Regulators due to reveal the Volcker rule proposal next week are expected to ask whether CEOs should have to certify, or "attest," that their bank has put in place the proper systems to make sure no proprietary trading is taking place.

The idea is that holding CEOs personally accountable will add a strong deterrent effect to the Volcker rule.

The rule, called for in last year's Dodd-Frank financial oversight law, bans banks from trading for their own profit in securities, derivatives and some other financial instruments.

The bank industry is already balking at the legal burden and compliance headache that would come with a CEO certification.

"The whole Volcker rule proposal envisions having an army of nannies overlooking the work of the people who actually work with customers," said Wayne Abernathy, a senior official with the American Bankers Association. "How much more does an attestation bring that that doesn't bring?"

A CEO certification approach may be similar to 2002's Sarbanes-Oxley law.

That law, put in place after major accounting scandals at Enron and Worldcom, has the power to send executives to prison and make them pay multimillion-dollar fines for submitting false certifications on corporate disclosures.

It is unclear if regulators will seek CEO imprisonment or hefty fines as potential penalties for violating the Volcker rule. Whatever regulators might put in place, fines would be a far more likely punishment if any are ever doled out, banking lawyers said.

Supporters of the proposal contend it would force the CEO to be more involved and accountable.

"Placing personal and legal responsibility directly with a corporation's top executive is key to ensuring financial firms comply with the Volcker Rule and stop engaging in the risky activities that led to billion-dollar taxpayer bailouts," Sen. Carl Levin said in a statement to Reuters.

The crackdown on proprietary trading, which has some exemptions, is known as the Volcker rule after former Federal Reserve Chairman Paul Volcker, who championed the reform.

The rule will mostly impact large banks including Goldman Sachs, JPMorgan Chase and Citigroup.

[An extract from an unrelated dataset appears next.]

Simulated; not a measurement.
{"formula": "HfZrIr", "space_group": "Pnma", "property": "electric field gradients and quadrupole couplings", "method": {"name": "r²SCAN", "program": "our DFT code", "known_error": "In our tests on 74 crystals, 83 quadrupole couplings of various elements lay typically 10% from the measured ones, and within 25% four times in five, though small ones can be far off."}, "notes": ["The gradients are for atoms at rest. Vzz is the tensor's principal value of largest size. A coupling is the size of eQVzz/h, for the isotope's tabulated quadrupole moment Q (Stone, IAEA, INDC(NDS)-0833, 2021). The gradients are calculated with harder PAW data than usual, which can change the gradients at elements other than Ir by about a tenth.", "Spin–orbit coupling is left out, which can move the gradients at and beside Hf and Ir. In our tests it moved some heavy elements' by next to nothing, and Bi's in Bi₂Se₃ by over half.", "The gradient at Ir is less sure than the known error says. In our repeats of gradients over 0.3 × 10²¹ V/m² that passed our other checks, our DFT code's and VASP's sizes differed by over a quarter at 17 of 48 sites of Ni and 12 of 44 of Ir, against 4% of all others."], "caution": "Some of these results are doubtful; see the notes after them.", "structure": {"cell": {"a": 6.63, "b": 4.492, "c": 8.139}, "sites": [["Hf", "4c", 0.1489, 0.25, 0.0825], ["Zr", "4c", 0.0079, 0.25, 0.6751], ["Ir", "4c", 0.246, 0.25, 0.4131]], "relaxed_in": "r²SCAN", "starting_structure": "a calculated one from the Open Quantum Materials Database"}, "values": {"sites": {"Hf": {"Vzz_1e21_V_per_m2": 10.5, "asymmetry": 0.77, "isotope": "177Hf", "quadrupole_coupling_size_MHz": 859, "highest_NQR_line_MHz": 172}, "Zr": {"Vzz_1e21_V_per_m2": -3.87, "asymmetry": 0.29, "isotope": "91Zr", "quadrupole_coupling_size_MHz": 16.5, "highest_NQR_line_MHz": 4.87}}}, "ground_state": {"method": "r²SCAN", "program": "our DFT code", "energy_above_hull_meV_per_atom": 0, "magnetic_order": "none"}, "notes_on_the_results": {"notes": ["Among the atoms of Ir, Vzz lies along 2 different directions.", "By Löwdin's projections, Ir's d orbitals hold 7.93 electrons, and dxy + dx²−y² − (dxz + dyz)/2 − dz² is −0.02, with z along the axis of Vzz. These counts move charge from anions to cations, so they compare only between sites with like neighbours, and to about 0.03 electron. A positive imbalance makes Vzz more positive, but uneven p orbitals, which aren't counted, often outweigh it.", "At Hf and Zr, a coarser mesh of k-points may change the gradient by up to a quarter, or by 0.04 × 10²¹ V/m² where it is small."]}, "run_times": {"this_property": ["Our DFT code, r²SCAN single point with electric field gradients (12 atoms, 792 k-points, 800 eV cutoff): 2.3 min on 16 vCPUs (Intel Xeon).", "Our DFT code, r²SCAN single point with electric field gradients (12 atoms, 360 k-points, 800 eV cutoff): 3.7 min on 4 vCPUs (Intel Xeon).", "Our DFT code, r²SCAN single point (12 atoms, 360 k-points): 1.9 min on 4 vCPUs (Intel Xeon).", "Together these used 59 vCPU-minutes."]}}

Supporters contend that large banks whose customers receive deposit insurance from the government should not be engaging in risky trading activities that could put these deposits in jeopardy.

Despite banks' concerns, regulators may go easier on the issue of CEOs' legal liability than the industry's worst fears.

In January the Financial Stability Oversight Council, the panel of regulators headed by the Treasury Department, released recommendations for enforcing the Volcker rule.

Included in this list was requiring a CEO to certify their compliance efforts' "effectiveness."

A draft of the rule to be considered next week by regulators does not explicitly call for a CEO certification and instead solicits feedback on whether it should be in a final rule.

The draft, first posted online by the American Banker on Wednesday, could be changed before the Federal Deposit Insurance Corp meeting on Tuesday and the Securities and Exchange Commission meetings on Wednesday on the proposal.

Banking lawyers say the certification could work similarly to Sarbanes-Oxley.

"The idea is they want to have a human being on the line saying it is true," said Bradley Sabel, a partner with Shearman and Sterling law firm.

But even some critics of the banking industry who argue the government has not done enough to respond to the 2007-2009 financial crisis question whether upping a CEO's legal responsibility will make much of a difference.

"I count myself among those who would like some CEOs' heads on a stick but I don't think this is the right way to go about it," said Cornelius Hurley, director of Boston University's Morin Center for Banking and Financial Law. "At the end of the day he is going to rely on the representations of his advisers anyway and all this does is make sure he doesn't sleep at night."